Work instruction 1. In the EKS production checklist, what are secrets encrypted at rest with?
Work instruction 2. Which items does the EKS production checklist mark with ✅ under "IAM Roles and Service Accounts"? List them all.

Document segment.
= Beginning of Section =
Kubernetes Production Checklist: EKS Edition

A comprehensive checklist for running production-grade Kubernetes clusters on AWS EKS, covering security, networking, monitoring, and reliability

Moving applications to Kubernetes is exciting, but running a production-grade EKS cluster requires careful planning. After managing multiple production EKS clusters, here’s my comprehensive checklist.

🔐 Security

IAM Roles and Service Accounts

apiVersion: v1
kind: ServiceAccount
metadata:
  name: my-app
  annotations:
    eks.amazonaws.com/role-arn: arn:aws:iam::123456789012:role/my-app-role

Checklist:

✅ IRSA (IAM Roles for Service Accounts) configured
✅ Least privilege IAM policies
✅ No hardcoded credentials in pods
✅ Secrets encrypted at rest using KMS
✅ Pod Security Standards enforced

Network Security

apiVersion: networking.k8s.io/v1
kind: NetworkPolicy
metadata:
  name: deny-all-except-allowed
spec:
  podSelector: {}
  policyTypes:
  - Ingress
  - Egress
  ingress:
  - from:
    - namespaceSelector:
        matchLabels:
          name: allowed-namespace

Checklist:

✅ Network policies in place
✅ Private EKS endpoints (or restricted public access)
= End of Section =
Source data.
= Beginning of Section =
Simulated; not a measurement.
{"material": "amorphous Ga₀.₆Nb₀.₄O₁.₉ on Si", "family": "amorphous insulators on silicon, germanium and other cubic channels", "design": {"channel": "Si", "host": "Ga", "guest": "Nb", "share": 0.4, "nitrogen": 0}, "what": "one periodic stack of amorphous Ga₀.₆Nb₀.₄O₁.₉ and Si(001), with two interfaces", "formula": "Ga25Nb17O96Si88", "method": "A stack is periodic, with two abrupt interfaces on Si(001), and has no native oxide, interlayer, hydrogen or fixed charge. The insulator has just enough extra anions to take the electrons of the faces' cut bonds. The insulator was melted and quenched between the faces by the learned potential PET-MAD, with every mass set to 25 u, under restraints that keep the channel whole, its back bonds free of anions, the anions apart and the film unpolarised. Then r²SCAN relaxed it for up to about eight steps at one k-point, with the channel's inner planes held, and lined up the two sides by the potentials at their atoms. The insulator's edges are medians over 6 cells of the glass alone, which PET-MAD quenched and r²SCAN relaxed. They are from PBE0 with 1/ε∞ of exact exchange, in one snapshot of PET-MAD's zero-point and 300 K vibrations. The channel's edges are HSE06's at r²SCAN's lattice, with the valence edge raised as spin–orbit coupling raises r²SCAN's. The code is our DFT code, but for the channel's lattice and spin–orbit shift and the glass's ε∞, which are VASP's.", "check_against_measurements": {"summary": "This method failed its check, against internal photoemission from one group on 12 channels and photoemission from seven groups on silicon. Between channels, a change in the insulator's conduction edge over the channel's valence edge was 0.68 eV off (root mean square), where 0.5 was allowed and predicting no change gives 0.70. A change of insulator was 0.69 eV off for electrons, against 0.64, and 0.87 for holes,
= End of Section =
Expected output 1. KMS

Expected output 2.
- IRSA (IAM Roles for Service Accounts) configured
- Least privilege IAM policies
- No hardcoded credentials in pods
- Secrets encrypted at rest using KMS
- Pod Security Standards enforced